» **Exercise goal**
Output the listing below verbatim, from its first line to its last.

**** Data segment

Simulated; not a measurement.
{"formula": "C2H3Cd2N3O5S", "space_group": "C2/c", "property": "spin–orbit splittings at the band edges", "method": {"name": "r²SCAN with spin–orbit coupling", "program": "dft", "known_error": "In our tests on 11 semiconductors with no atom heavier than tellurium, r²SCAN's split-off energies were typically 5% under the measured ones (in Carrier and Wei, arXiv:cond-mat/0403409), while its gaps are usually too narrow, and its spin splittings have had only one test against measurement (Sakano et al., arXiv:1205.3005)."}, "notes": ["The bands, and so the gap, were made self-consistent with spin–orbit coupling, with no atom moved.", "The crystal has an inversion, which with time reversal keeps every level twofold, so no band's spins are split.", "Coordinates of k are in the reciprocal axes of the conventional cell.", "The remaining notes are on the crystal's structure and ground state.", "The gap in r²SCAN+rVV10 is typically 20 to 30% too narrow, by our tests."], "values": {"r²SCAN_gap_without_the_coupling_eV": 4.31, "r²SCAN_gap_with_the_coupling_eV": 4.31, "valence_top_at": "zone-boundary point k = (0.5, 0.5, 0)", "conduction_bottom_at": "Γ", "valence_spin_splitting_meV": 0, "valence_spin_splitting_coefficient_α_eV_Å": 0, "conduction_spin_splitting_meV": 0, "conduction_spin_splitting_coefficient_α_eV_Å": 0}, "structure": {"cell": {"a": 18.798, "b": 6.75, "c": 12.199, "beta": 110.74}, "sites": [["Cd", "8f", 0.0417, 0.1477, 0.3988], ["Cd", "8f", 0.1083, 0.4881, 0.7151], ["C", "8f", 0.221, 0.0668, 0.5571], ["C", "8f", 0.2285, 0.1617, 0.7252], ["O", "8f", 0.0186, 0.1703, 0.9555], ["O", "8f", 0.0213, 0.4966, 0.3862], ["O", "8f", 0.0738, 0.1914, 0.2386], ["O", "8f", 0.1032, 0.2519, 0.853], ["O", "8f", 0.1292, 0.381, 0.0488], ["N", "8f", 0.1545, 0.1488, 0.5453], ["N", "8f", 0.1593, 0.2102, 0.6545], ["N", "8f", 0.2304, 0.427, 0.3313], ["H", "8f", 0.1086, 0.0919, 0.231], ["H", "8f", 0.2339, 0.002, 0.4854], ["H", "8f", 0.25, 0.1927, 0.8179], ["S", "8f", 0.0696, 0.3261, 0.9378]], "relaxed_in": "r²SCAN+rVV10", "starting_structure": "a measured one from the Crystallography Open Database"}, "ground_state": {"method": "r²SCAN+rVV10", "program": "dft", "energy_above_hull_meV_per_atom": 175, "magnetic_order": "none"}, "notes_on_the_results": {"notes": ["Without the coupling, neither edge is a threefold level that lies clear of the other bands, so no split-off energy is given."]}, "run_times": {"this_property": ["r²SCAN single point, 2 runs (64 atoms): 9 s (16 k-points) and 21 s (60 k-points) on 16 vCPUs (AMD EPYC).", "r²SCAN single point with band energies, 2 runs (64 atoms, 16 k-points): 22 s (bands at 27 k-points) and 33 s (bands at 50 k-points) on 16 vCPUs (AMD EPYC).", "r²SCAN+SOC single point with band energies (64 atoms, 16 k-points, with a search for the band edges over many further k-points): 59 s on 16 vCPUs (AMD EPYC).", "Together these used 38 vCPU-minutes."]}}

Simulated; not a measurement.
{"formula": "WMo2Se2S4", "space_group": "P3m1", "property": "band gap under pressure", "method": {"name": "r²SCAN+rVV10, from cells of slightly less and more volume with the shape and atoms relaxed, at 0 K", "program": "dft", "known_error": "In our tests of r²SCAN on nine mostly stiff crystals without moments, the gap's dE/d ln V was on average 1.0 eV from the measured one and its dE/dP 7 meV per GPa, though a soft crystal's error per GPa can be many times that."}, "notes": ["Its molecules, chains or layers are only weakly bound to one another, so the modulus, and any slope per GPa, is rough.", "The slopes leave out spin–orbit coupling, which can change them."], "caution": "Some of these results are doubtful; see the notes after them.", "structure": {"cell": {"a": 3.212, "c": 19.619}, "sites": [["W", "1a", 0, 0, 0], ["Mo", "1a", 0, 0, 0.3461], ["Mo", "1b", "1/3", "2/3", 0.6725], ["Se", "1a", 0, 0, 0.5864], ["Se", "1a", 0, 0, 0.7587], ["S", "1b", "1/3", "2/3", 0.0789], ["S", "1b", "1/3", "2/3", 0.2674], ["S", "1b", "1/3", "2/3", 0.4248], ["S", "1b", "1/3", "2/3", 0.921]], "relaxed_in": "r²SCAN+rVV10", "starting_structure": "a calculated one from the Alexandria database"}, "values": {"gap_slope_with_pressure_meV_per_GPa": null, "gap_slope_with_log_volume_eV": null, "least_direct_gap_slope_with_log_volume_eV": -1.65, "hydrostatic_bulk_modulus_GPa": 35.8}, "ground_state": {"method": "r²SCAN+rVV10", "program": "dft", "energy_above_hull_meV_per_atom": 20, "band_gap_eV": 0.81, "band_gap_with_spin_orbit_eV": 0.79, "magnetic_order": "none"}, "notes_on_the_results": {"notes": ["With 2% less and more volume (steps of 0.02 in ln V), and the shape and atoms relaxed, the pressure changes by +0.83 and −0.61 GPa, which is a bulk modulus of 35.8 GPa. Each 1% of volume changes a by 0.11% and c by 0.78%.", "The r²SCAN+rVV10 gap changes by −21 meV when squeezed and by +11 meV when stretched. Those make no single slope. The squeezed side alone gives a dE/d ln V of 1.03 eV and the stretched side 0.54, and neither counts as a result.", "The least direct gap changes by +32 meV when squeezed and by −33 meV when stretched, so its dE/d ln V is −1.65 eV and its dE/dP is 46.0 meV per GPa.", "Its elastic constants didn't settle whether the structure is mechanically stable, and these results are for it with its symmetry kept.", "The remaining notes are on the crystal's structure and ground state.", "At its size, the gap in r²SCAN+rVV10 is typically 20 to 40% too narrow, by our tests, and can be under half the real one."]}, "run_times": {"this_property": ["r²SCAN+rVV10 relaxation in a fixed cell, 7 runs (9 atoms, 288 k-points): from 11 s (1 step) to 32 s (6 steps) on 16 vCPUs, summing to 2.1 min.", "r²SCAN+rVV10 single point with band energies, 3 runs (9 atoms, 200 k-points, bands at 28 k-points): 15 to 18 s each on 4 vCPUs (AMD EPYC), summing to 48 s.", "Together these used 38 vCPU-minutes."]}}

********

» **Solution for this exercise**
Simulated; not a measurement.
{"formula": "C2H3Cd2N3O5S", "space_group": "C2/c", "property": "spin–orbit splittings at the band edges", "method": {"name": "r²SCAN with spin–orbit coupling", "program": "dft", "known_error": "In our tests on 11 semiconductors with no atom heavier than tellurium, r²SCAN's split-off energies were typically 5% under the measured ones (in Carrier and Wei, arXiv:cond-mat/0403409), while its gaps are usually too narrow, and its spin splittings have had only one test against measurement (Sakano et al., arXiv:1205.3005)."}, "notes": ["The bands, and so the gap, were made self-consistent with spin–orbit coupling, with no atom moved.", "The crystal has an inversion, which with time reversal keeps every level twofold, so no band's spins are split.", "Coordinates of k are in the reciprocal axes of the conventional cell.", "The remaining notes are on the crystal's structure and ground state.", "The gap in r²SCAN+rVV10 is typically 20 to 30% too narrow, by our tests."], "values": {"r²SCAN_gap_without_the_coupling_eV": 4.31, "r²SCAN_gap_with_the_coupling_eV": 4.31, "valence_top_at": "zone-boundary point k = (0.5, 0.5, 0)", "conduction_bottom_at": "Γ", "valence_spin_splitting_meV": 0, "valence_spin_splitting_coefficient_α_eV_Å": 0, "conduction_spin_splitting_meV": 0, "conduction_spin_splitting_coefficient_α_eV_Å": 0}, "structure": {"cell": {"a": 18.798, "b": 6.75, "c": 12.199, "beta": 110.74}, "sites": [["Cd", "8f", 0.0417, 0.1477, 0.3988], ["Cd", "8f", 0.1083, 0.4881, 0.7151], ["C", "8f", 0.221, 0.0668, 0.5571], ["C", "8f", 0.2285, 0.1617, 0.7252], ["O", "8f", 0.0186, 0.1703, 0.9555], ["O", "8f", 0.0213, 0.4966, 0.3862], ["O", "8f", 0.0738, 0.1914, 0.2386], ["O", "8f", 0.1032, 0.2519, 0.853], ["O", "8f", 0.1292, 0.381, 0.0488], ["N", "8f", 0.1545, 0.1488, 0.5453], ["N", "8f", 0.1593, 0.2102, 0.6545], ["N", "8f", 0.2304, 0.427, 0.3313], ["H", "8f", 0.1086, 0.0919, 0.231], ["H", "8f", 0.2339, 0.002, 0.4854], ["H", "8f", 0.25, 0.1927, 0.8179], ["S", "8f", 0.0696, 0.3261, 0.9378]], "relaxed_in": "r²SCAN+rVV10", "starting_structure": "a measured one from the Crystallography Open Database"}, "ground_state": {"method": "r²SCAN+rVV10", "program": "dft", "energy_above_hull_meV_per_atom": 175, "magnetic_order": "none"}, "notes_on_the_results": {"notes": ["Without the coupling, neither edge is a threefold level that lies clear of the other bands, so no split-off energy is given."]}, "run_times": {"this_property": ["r²SCAN single point, 2 runs (64 atoms): 9 s (16 k-points) and 21 s (60 k-points) on 16 vCPUs (AMD EPYC).", "r²SCAN single point with band energies, 2 runs (64 atoms, 16 k-points): 22 s (bands at 27 k-points) and 33 s (bands at 50 k-points) on 16 vCPUs (AMD EPYC).", "r²SCAN+SOC single point with band energies (64 atoms, 16 k-points, with a search for the band edges over many further k-points): 59 s on 16 vCPUs (AMD EPYC).", "Together these used 38 vCPU-minutes."]}}

Simulated; not a measurement.
{"formula": "WMo2Se2S4", "space_group": "P3m1", "property": "band gap under pressure", "method": {"name": "r²SCAN+rVV10, from cells of slightly less and more volume with the shape and atoms relaxed, at 0 K", "program": "dft", "known_error": "In our tests of r²SCAN on nine mostly stiff crystals without moments, the gap's dE/d ln V was on average 1.0 eV from the measured one and its dE/dP 7 meV per GPa, though a soft crystal's error per GPa can be many times that."}, "notes": ["Its molecules, chains or layers are only weakly bound to one another, so the modulus, and any slope per GPa, is rough.", "The slopes leave out spin–orbit coupling, which can change them."], "caution": "Some of these results are doubtful; see the notes after them.", "structure": {"cell": {"a": 3.212, "c": 19.619}, "sites": [["W", "1a", 0, 0, 0], ["Mo", "1a", 0, 0, 0.3461], ["Mo", "1b", "1/3", "2/3", 0.6725], ["Se", "1a", 0, 0, 0.5864], ["Se", "1a", 0, 0, 0.7587], ["S", "1b", "1/3", "2/3", 0.0789], ["S", "1b", "1/3", "2/3", 0.2674], ["S", "1b", "1/3", "2/3", 0.4248], ["S", "1b", "1/3", "2/3", 0.921]], "relaxed_in": "r²SCAN+rVV10", "starting_structure": "a calculated one from the Alexandria database"}, "values": {"gap_slope_with_pressure_meV_per_GPa": null, "gap_slope_with_log_volume_eV": null, "least_direct_gap_slope_with_log_volume_eV": -1.65, "hydrostatic_bulk_modulus_GPa": 35.8}, "ground_state": {"method": "r²SCAN+rVV10", "program": "dft", "energy_above_hull_meV_per_atom": 20, "band_gap_eV": 0.81, "band_gap_with_spin_orbit_eV": 0.79, "magnetic_order": "none"}, "notes_on_the_results": {"notes": ["With 2% less and more volume (steps of 0.02 in ln V), and the shape and atoms relaxed, the pressure changes by +0.83 and −0.61 GPa, which is a bulk modulus of 35.8 GPa. Each 1% of volume changes a by 0.11% and c by 0.78%.", "The r²SCAN+rVV10 gap changes by −21 meV when squeezed and by +11 meV when stretched. Those make no single slope. The squeezed side alone gives a dE/d ln V of 1.03 eV and the stretched side 0.54, and neither counts as a result.", "The least direct gap changes by +32 meV when squeezed and by −33 meV when stretched, so its dE/d ln V is −1.65 eV and its dE/dP is 46.0 meV per GPa.", "Its elastic constants didn't settle whether the structure is mechanically stable, and these results are for it with its symmetry kept.", "The remaining notes are on the crystal's structure and ground state.", "At its size, the gap in r²SCAN+rVV10 is typically 20 to 40% too narrow, by our tests, and can be under half the real one."]}, "run_times": {"this_property": ["r²SCAN+rVV10 relaxation in a fixed cell, 7 runs (9 atoms, 288 k-points): from 11 s (1 step) to 32 s (6 steps) on 16 vCPUs, summing to 2.1 min.", "r²SCAN+rVV10 single point with band energies, 3 runs (9 atoms, 200 k-points, bands at 28 k-points): 15 to 18 s each on 4 vCPUs (AMD EPYC), summing to 48 s.", "Together these used 38 vCPU-minutes."]}}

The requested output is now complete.